For Tucson, the airport GEFS plumes from 00 UTC last evening can be categorized as chaotic for the end of February and start of March - some possibilities of precipitation, but with wide spread in both timing and amounts. Forecast below is for total precipitation from 00 UTC WRF-GFS on the 5.4 km grid through 05:00 pm MST on March 2nd. The model forecasts most activity for the mountains to our north and far north and little over lower elevations from Texas and Mexico westward to southern California.

Wednesday, February 22, 2017

Looking Ahead To Summer

Very nice day today with high of 80 F with fairly respectable dewpoint in low 40s. So, I'm thinking ahead to summer.

Photo above is of a wet microburst yesterday that occurred in Medellin, Colombia.

Other photos of heavy runoff and wind damage from the microburst. Map at bottom shows location of Medellin.

Monday, February 20, 2017

More Light Showers/High Winds On Kitt Peak

Occasional light showers occurred over eastern Pima County Sunday (yesterday) and on into the night. Amounts from the northern 2/3 of the ALERT network are shown above for 24-hours ending at 06:00 am MST this Monday morning. Amounts were again generally around a tenth of an inch. Here at house we managed to get 0.19" as showers formed over the Tucson Mountains and moved our way a number of times (total here for the two days ended up at 0.24").

During coming week, short waves will tend to stay to our north and a brief warm up will be followed by cooler temps and some periods of west winds. Next possible precipitation at least a week away, according to GEFS forecasts.

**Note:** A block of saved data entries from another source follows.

| Crystal | Space group | Case | Functional | Remark | Result | lab value |
|---|---|---|---|---|---|---|
| tetragonal SiCO₄ | P4/nbm, no. 125 | - | MACE-MPA-0 (machine-learned potential) | - | V/N 7.0 Å³ per atom | - |
| NiAs-type chromium antimonide | - | uniaxial strain ∥ [112̄0]: +2%, transverse dimensions constant | PBE+rVV10L | - | computed VBM–CBM gap 0.00 eV | unstrained CrSb (P63/mmc): band gap 0 eV (metallic, no gap) |
| trigonal Al₃P₂As | P3m1, no. 156 | uniaxial strain ∥ [0001]: +1%, transverse dimensions constant | GGA-PBEsol | - | computed VBM–CBM gap 1.44 eV | - |
| rhombohedral PtNiTe₂ | R3m, no. 160 | (0001)-plane biaxial strain: +0.8% | GGA-PBEsol | - | density of electronic states g(E) within roughly 0.2 eV on either side of the Fermi level 0.510 states/eV per atom; ⟨vF⟩ 6.867 10⁵ m/s; E_strain 1.316 meV/atom; average in-plane stress (tensile positive) 1.224 GPa | - |
| trigonal Ge₁₁C | P3m1, no. 156 | (0001)-plane biaxial strain: -0.8% | GGA-PBEsol | - | V/N 20.9 Å³ per atom | - |
| AsNbSe₄ | - | 2D form | r²SCAN | - | mean in-plane stiffness (2D Young's modulus) 45.37 N/m | - |
| rhombohedral Sb₂MnFeO₆ | R3, no. 146 | - | GGA-PBE | not the ground state | density of electronic states g(E) within roughly 0.2 eV on either side of the Fermi level 0.411 states/eV per atom; largest local spin magnetic moment μ_spin 3.502 μ_B | - |
| BaSrHf2O6 | P4/mmm | - | r²SCAN | - | me* 0.48 m_0 | - |
| hexagonal VRuSi | P6̄2m, no. 189 | - | PW91 | - | net magnetic moment μ 0.19 μ_B/atom | - |
| R8 silicon | - | under 5 GPa pressure | EDIP (force field) | - | V/N 17.6 Å³ per atom | Si (Fd-3m) at ambient pressure: volume 20.02 Å³/atom (diffraction) |
| rhombohedral TiZn | R3̄m, no. 166 | - | r²SCAN | - | density of electronic states g(E) within roughly 0.2 eV on either side of the Fermi level 0.644 states/eV per atom; ⟨vF⟩ 3.751 10⁵ m/s | - |
| trigonal sulfur | P3₁21, no. 152 | - | GGA-PBEsol | doubtful | stiffness matrix element C44 7.67 GPa; ν_VRH 0.257 | S (amorphous, glassy): Poisson's ratio 0.379 (273 K) |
According to WC, BaSr<sub>4</sub>La<sub>4</sub> (#139) (remark: doubtful: it includes the strain energy of another functional's geometry) has an E<sub>form</sub> of 0.13 eV per atom.

At the GGA-PBEsol level, NbCuTe<sub>2</sub> (#11) shows an E<sub>form</sub> of -0.35 eV per atom.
With HSE06, we obtain for oxygen-vacancy–hydrogen complex near the interface of an amorphous Al2O3 film on amorphous InGaZn4O7 (2.2 Å into the amorphous InGaZn4O7 from interface 1) (remark: one site in one model; a metastable level; the glass itself may hold the carrier; the passivant doesn't stay bonded at the defect; includes a wider rearrangement of the stack; its depth differs with its charge; this method missed its lab check) an Et − Ev (+3/+2), a-InGaZn4O7 of 2.09 eV.
With TASK, we obtain for hydrogen interstitial near the heterointerface of an amorphous HfO2 film on amorphous InGaZn4O7 (3.4 Å into the amorphous InGaZn4O7 from interface 1, bonded to 1 O at charge +1, bonded to 2 Zn at charge -1) (remark: one site in one model; one charge is only metastable; the glass itself may hold the carrier; the same calculation in HSE06 missed its lab check) an Et − Ev (+1/-1), a-InGaZn4O7 of 2.51 eV.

Calculated properties

[r2SCAN with HSE06 band edges] lisiguangite (BiCuPtS₃), Mg incorporated on the Cu sublattice (remark: further charges may be stable): transition level ε(+1/0) measured from the VBM = 1.27 eV, donor ionization energy (+1/0) = 0.01 eV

With HSE06, we obtain for orthorhombic Pd2B (Pnnm) (uniaxial [001] strain of +2%, laterally clamped) an electronic DOS in a window of about ±0.2 eV centered on the Fermi energy of 0.220 states/eV per atom, an energy relative to the unstrained structure of 3.956 meV atom⁻¹ and an axial stress under uniaxial loading (tensile positive) of 4.810 GPa.
With CHGNet 0.3.0 (machine-learned potential), we obtain for tetragonal AlGe2Sb (I-42d) (-0.8% (001) biaxial strain) (remark: doubtful: it relaxed to a cell whose proportions differ from the given one's by over 8%; without LO-TO splitting) a highest-frequency Γ mode without LO–TO splitting of 331 cm-1.
With AM05, we obtain for rhombohedral CaNbO3 (R-3c) a formation energy from the elements of -2.87 eV per atom.
With HSE06+BSE, we obtain for tetragonal RbK2H2F (I4/mmm) (-0.75% (001) biaxial strain) a binding energy Eb of the lowest-energy direct exciton of 1.227 eV, a lowest optically allowed excitonic transition energy of 3.737 eV and a refractive index n at 589 nm with electron-hole interaction of 1.814.
Calculations on L12 Pt3Pd with optB86b-vdW (remark: doubtful) yield an average vF of 2.829 10⁵ m/s.
Calculations on ZnCu2Cl4 (I-42m) (at 16 GPa) with HSE06+BSE yield a refractive index n at 589 nm with electron-hole interaction of 2.109.
With HSE06, we obtain for monoclinic In2SnI4 (C2/m) (under an applied pressure of 1 GPa) a computed Eg (direct) of 1.260 eV.
Calculations on LiTlCl2 (Cmcm) (-1.5% biaxial strain in the (010) plane) with PBEsol yield a lowest zone-centre optic mode frequency (negative when imaginary) of -26.75 cm-1, a mean clamped-ion dielectric constant of 3.847 and an isotropically averaged refractive index n(λ → ∞) of 1.961.
Calculations on orthorhombic Hg4CdSe2Te3 (Imm2) (+1% equibiaxial strain in (010), other strain components zero) with r2SCAN yield a computed band-gap energy of 0.00 eV.
With PET-MAD-S 1.6 (machine-learned potential), we obtain for trigonal InAl2P2As (P3m1) (+3% (10-10) biaxial strain) an energy relative to the unstrained structure of 17.50 meV atom⁻¹ and a mean in-plane normal stress in the tension-positive convention of 3.962 GPa.
With PET-OMAD-S (machine-learned potential), we obtain for trigonal Mg2ZrN2 (P-3m1) a formation energy from the elements of -1.15 eV per atom.
Calculations on monoclinic Ti6Al3CN2 (C2/m) (at the lattice parameters of Hf6Al3CN2) with HSE12s yield a computed band-gap energy of 0.00 eV.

Computed values

formula & symmetry & case & theory & remark & result \\
\hline
ordered Ru$_{2}$PdNiSi$_{2.5}$Ge$_{1.5}$ & Cm & - & GAM & doubtful: it includes the strain energy of another functional's geometry & energy of mixing from Ru2PdNiGe4 and Ru2PdNiSi4 in the Pm structure 24.40 meV/atom \\
TiFe$_{2}$Al$_{5}$ & I4/mmm & - & MACE-MPA-0 (machine-learned potential) & doubtful: it relaxed to a cell whose proportions differ from the given one's by over 8%; without LO-TO splitting & highest zone-center phonon frequency 378 cm-1 \\
iron indium sulfide (FeIn$_{2}$S$_{4}$) & I$\bar{4}$2m & neutral Fe vacancy defect, simulation box of 35 atoms & r²SCAN+rVV10 & - & net spin moment of the cell 18 μB; largest spin moment on one atom 3.587 μB \\
Sr$_{2}$ZnNAs & P2$_{1}$/m & - & DFT-PBEsol & - & mean electron effective mass 0.64 m_e \\
Mo$_{2}$Rh$_{2}$Pt$_{5}$ & C2/m & (001) face, 15.6 Å thick film & DFT-HSE06 & doubtful: it includes the strain energy of another functional's geometry & surface energy 3.07 J/m2 \\
1T-TiSe2 & P-3m1 & Mn substituting for Ti, 1 in 9 & HSE03 & - & net spin moment of the cell 3.68 μB; largest spin moment on one atom 3.798 μB \\
Nb5Mn4Ru & P4/mmm & - & r²SCAN+rVV10 & - & density of states within about 0.4 eV of the Fermi level 0.491 states/eV per atom \\
Pt2NiAl3 & R3m & In substituting for Al (site 1 of 3), 1 in 12 & DFT-r2SCAN & - & lattice constant a 4.076 Å; lattice constant c 21.00 Å; mean distance from the doped site to its 4 nearest neighbours 2.623 Å; change in volume per atom 2.035 % \\
Hf$_{3}$S$_{3}$Se$_{2}$Te & R3 & 2D slab, number of layers: 1 & HSE06+D3 & - & ionization energy 5.92 eV \\
Fe7Co2PtNi4 & P2/m & Pd substituting for Co, 1 in 4 & DFT-PBEsol & - & density of states within about 0.4 eV of the Fermi level 0.975 states/eV per atom; spin polarisation near the Fermi level -25.72 %; net spin moment of the cell 46.99 μB; largest spin moment on one atom 2.703 μB \\
Ti3In & Fm-3m & (110) surface, 4.6 Å film & AM05 & doubtful: it includes the strain energy of another functional's geometry & surface energy 1.63 J/m2 \\
W4C3 & I4/mmm & neutral C vacancy (site 2 of 2), 35-atom cell, C-rich & DFT-HSE06 & doubtful: it includes the strain energy of another functional's geometry & formation energy -0.40 eV \\
MgLa$_{2}$Ni$_{4}$Sb$_{3}$ & P$\bar{4}$m2 & neutral Sb vacancy defect (4-fold site), simulation box of 30 atoms & r²SCAN+rVV10 & - & density of states within about 0.4 eV of the Fermi level 0.694 states/eV per atom \\
rubidium tetrabromoaurate (RbAuBr$_{4}$) & P2$_{1}$/c & - & sX-LDA & - & theoretical band gap 2.05 eV \\
Ca2PdH4 & I4/mmm & Rh substituting for Pd, 1 in 5 & PBEsol+DMFT & - & largest lasting moment of a d shell in the paramagnet 0.366 μB; largest instantaneous moment of a d shell 1.033 μB \\
Ni3Sn & P63/mmc & - & DFT-r2SCAN & doubtful: the average over energy may be far from the value at the Fermi level itself, and can even change the other way & density of states within about 0.4 eV of the Fermi level 0.803 states/eV per atom \\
DFT-r2SCAN run on YbCr2Si2(100) slab (I4/mmm), d_slab = 7.4 Å (remark: 4f moments left out) finished: magnetization M = 1.36 μ_B/atom
PBEsol+SOC run on RbMnSe2(100) slab (I-4m2), d_slab = 5.9 Å (remark: doubtful: the smearing may have much effect on the result) finished: magnetization M = 0.99 μ_B/atom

First-principles data

## BH3 adsorbed on Mo(110) precovered with 6.2 Br per nm², 1.12 nm² cell
rev-vdW-DF2 results
shortest bond from adsorbate B to surface Mo: 2.28 Å
shortest bond from adsorbate H to surface Mo: 1.89 Å
longest B-H bond length within the adsorbate: 1.30 Å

First-principles data

Co2AsO3(AsO4) (#1) | r2SCAN+U | maximum local magnetic moment 2.91 μB | spontaneous magnetization 0.00 T | ferromagnetic stabilization energy relative to the lowest competing magnetic order -33 meV per magnetic atom
UPd3Be2 (#191) | PBE | maximum local magnetic moment 2.51 μB | spontaneous magnetization 0.00 T | modulus of the electron spin polarization P(EF) 0.0 % | ferromagnetic stabilization energy relative to the lowest competing magnetic order -2 meV per magnetic atom
Ru2TaSi (Fm-3m) | PBE | maximum local magnetic moment 0.08 μB | spontaneous magnetization 0.04 T | modulus of the electron spin polarization P(EF) 10 % | ferromagnetic stabilization energy relative to the lowest competing magnetic order 0.0 meV per magnetic atom
KCuFe2O4 (P-3m1) | r2SCAN+U | maximum local magnetic moment 4.01 μB | spontaneous magnetization 0.00 T | ferromagnetic stabilization energy relative to the lowest competing magnetic order -3 meV per magnetic atom
MnCo (Pm-3m) | r2SCAN | maximum local magnetic moment 3.02 μB | modulus of the electron spin polarization P(EF) 85 %
CdCrF5 (#71) | r2SCAN+U | maximum local magnetic moment 2.39 μB | spontaneous magnetization 0.00 T | ferromagnetic stabilization energy relative to the lowest competing magnetic order -17 meV per magnetic atom
SrCaVO4 (#5) | r2SCAN+U | maximum local magnetic moment 0.74 μB | spontaneous magnetization 0.00 T | ferromagnetic stabilization energy relative to the lowest competing magnetic order -12 meV per magnetic atom
rutile-type MnF2 | HSE06+D3 | maximum local magnetic moment 4.25 μB | spontaneous magnetization 0.00 T | ferromagnetic stabilization energy relative to the lowest competing magnetic order -24 meV per magnetic atom [experiment: ordered moment = 5 μB (rutile, for Mn)]
MnFeIr2 (#123) | PBE | maximum local magnetic moment 2.57 μB | spontaneous magnetization 0.00 T | modulus of the electron spin polarization P(EF) 0.0 % | ferromagnetic stabilization energy relative to the lowest competing magnetic order -184 meV per magnetic atom
CaMn2C2 (I4/mmm) | r2SCAN | maximum local magnetic moment 1.90 μB | spontaneous magnetization 0.00 T | modulus of the electron spin polarization P(EF) 0.0 % | ferromagnetic stabilization energy relative to the lowest competing magnetic order -7.8 meV per magnetic atom
NaFeO2 (Cmc21) | r2SCAN+U | maximum local magnetic moment 3.67 μB | spontaneous magnetization 0.00 T | ferromagnetic stabilization energy relative to the lowest competing magnetic order -266.3 meV per magnetic atom [experiment: NaFeO2 (R-3m): saturation moment per atom = 1.25 μB (in a saturating field, pulsed-field magnetization to 25 T); NaFeO2 (β, Pna21): ordered moment = 4.2 μB (for Fe, 290 K)]
VWC2 (#194) | r2SCAN | maximum local magnetic moment 0.80 μB | spontaneous magnetization 0.30 T | modulus of the electron spin polarization P(EF) 89 % | ferromagnetic stabilization energy relative to the lowest competing magnetic order 26 meV per magnetic atom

Computed values

With MACE-MPA-0 (machine-learned potential), we obtain for Mo₆CoPt (space group #200) a speed of sound (longitudinal, polycrystalline) of 5.784 km/s, a S-wave velocity of the polycrystalline material of 2.624 km/s and a θ_D^el of 355.3 K. With WC, we obtain for PtNi6 (space group C2/m) (no spin) (remark: doubtful: it includes the strain energy of another functional's geometry) an energy with respect to the ferromagnetically initialized state of 44.96 meV per Ni atom. With DFT (PBE), we obtain for LaGa₃B₄O₁₂ (space group #155) (lattice parameters set to LaSc₃B₄O₁₂ values) a nearest-neighbor distance averaged over all atoms of 1.552 Å and an average distance from the Ga site to its 6 nearest neighbors of 2.099 Å. With DFT (r2SCAN), we obtain for Au2CuSn3 (space group Cm) a min. Au–1NN distance of 2.631 Å and a distance from gold to the furthest atom in its first coordination sphere of 2.969 Å. With PBEsol0, we obtain for YScIn₂N₄ (space group #166) a calculated smallest direct gap of 3.615 eV. Calculations on SnSi₂O₆ (space group #5) with DFT (PBE) yield a cell length a of 9.352 Å, a lattice parameter b of 4.963 Å, a unit-cell edge length c of 5.760 Å, a density of 3.365 g cm⁻³, a nearest-neighbor distance averaged over all atoms of 1.667 Å and a β angle of the conventional unit cell of 90.76 °. Calculations on L12 Pd₃Au with DFT (PBEsol) yield a density of 14.18 g cm⁻³, a nearest-neighbor distance averaged over all atoms of 2.775 Å, a cell length a of 3.925 Å and an average distance from the Pd site to its 12 nearest neighbors of 2.775 Å. With DFT (PBE), we obtain for Pd₂Ni₂GeSi₃ (space group #6) a density of states within about 0.2 eV of the Fermi energy of 0.342 states/eV per atom. With DFT (r2SCAN), we obtain for MgZn2Te3 (space group Cm) (+3% uniaxial strain along [100]) a cell length a of 16.85 Å, a lattice parameter b of 4.369 Å, a unit-cell edge length c of 10.39 Å, a density of 4.858 g cm⁻³, a nearest-neighbor distance averaged over all atoms of 2.682 Å and a min. Mg–1NN distance of 2.752 Å. Calculations on PbWSe4 (space group P2/m) (on the lattice of SnWSe4) with DFT (PBEsol) yield a calculated energy gap of 0.00 eV. With DFT (PBE), we obtain for β-disodium disulfide (P = 4 GPa) a dilatation ΔV/V of -11.43 %. With DFT (PBE), we obtain for Ta₂IrCo₅ (space group #38) (-1.2% biaxial strain parallel to (010)) a density of states within about 0.2 eV of the Fermi energy of 0.850 states/eV per atom.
rock-salt strontium selenide by r²SCAN => calculated energy gap 2.65 eV; vs measured: band gap 3.81 eV (NaCl type, single crystal, 2 K, indirect, X conduction band to Γ valence band)
SrAl2PbO6 (I-42m) by GGA-PBE (remark: doubtful: the gap is so narrow that the bands may be crossed or inverted) => calculated energy gap 0.02 eV
ordered PbS0.5Se0.5 (#38) by rev-vdW-DF2 => calculated energy gap 0.70 eV; vs measured: PbS0.5Se0.5 (alloy, Fm-3m): band gap 0.33 eV (300 K)
CuPt-ordered Ga2PAs (R3m) by RPBE => calculated energy gap 0.59 eV; vs measured: Ga2PAs (alloy, F-43m): band gap 2.0 eV (300 K)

tetragonal Mo₂RuNi in P4/mmm was studied in rMS-RPBEl, where its density of states within about 0.2 eV of the Fermi energy equals 0.613 states/eV per atom and its Fermi-surface average of v_F equals 5.122 10⁵ m/s.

DFT results

Formula & Method & Remark & Result \\
\hline
AuAl2 on CdS(10-10) & r2SCAN meta-GGA & - & interface energy 0.62 J/m2 \\
Cmcm VB(010) on F-43m InSb(100) & r2SCAN+rVV10 with HSE06 band edges & this method failed a lab check: a barrier's change between two metals on one substrate & Φ_Bn -0.35 eV; Φ_Bp 0.44 eV \\
In(101) coating on tetragonal zirconia-structured HfO₂(101) & r2SCAN+rVV10 & - & interlayer distance at the interface 2.48 Å \\
interface between a-Sc₀.₅Tb₀.₅O₁.₀₉N₀.₂₇ and InP & r2SCAN meta-GGA & a learned potential made the glass; this method failed its lab check & mass density of the insulator 6.039 g cm⁻³; ion-clamped dielectric constant of the insulator 4.570 \\
amorphous B0.7Si0.3O1.65 on 4H-SiC & r2SCAN meta-GGA & a learned potential made the glass & mass density of the insulator 1.842 g cm⁻³; ion-clamped dielectric constant of the insulator 2.038 \\
trigonal GeO₂(101̄1)/cubic Fe(110) & r2SCAN+rVV10 & carriers leaked into the film; an idealized interface; this method failed its lab check & frozen-ion inverse interfacial capacitance -3.2 m²/F; clamped-ion EOT penalty -1.1 Å \\
Pbam Y4C5(010) on I41/a BaMoO4(101) & r2SCAN+rVV10 & this method failed a lab check: work of separation & work per unit area to separate the interface into two free surfaces 0.93 J/m2 \\
bilayer with phosphorene on top of GeI₂ & r2SCAN+rVV10 with HSE06 band edges & this method failed a lab check: barrier for holes & valence-band offset (GeI₂ minus phosphorene) -0.885 eV \\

I noticed that wind gusts were very strong out west at Kitt Peak on Saturday and Sunday, with 12-h maximum gusts ranging from 56 to 93 mph - as shown on the two time-series plots below. These are from the weather station on/at the Mayall 4-meter telescope, which is number 12 in photo above.

I don't know where this weather station is actually sited, which is of course information needed to assess exactly what these measurements might mean. I would guess that obstacle flow due to the telescope structure is amplifying the wind speeds. Any information from those in the know would be much appreciated.

Sunday, February 19, 2017

Some Web Cam Images

Here are some web cam images from this morning. Top two from local sources and bottom two from Jack Hales site.

Dreary morning here - above. Kitt Peak North view all iced up - below.

Lonely snowplow at work in Wyoming - above. Owens Valley, California, with the mountains covered in heavy snows - below.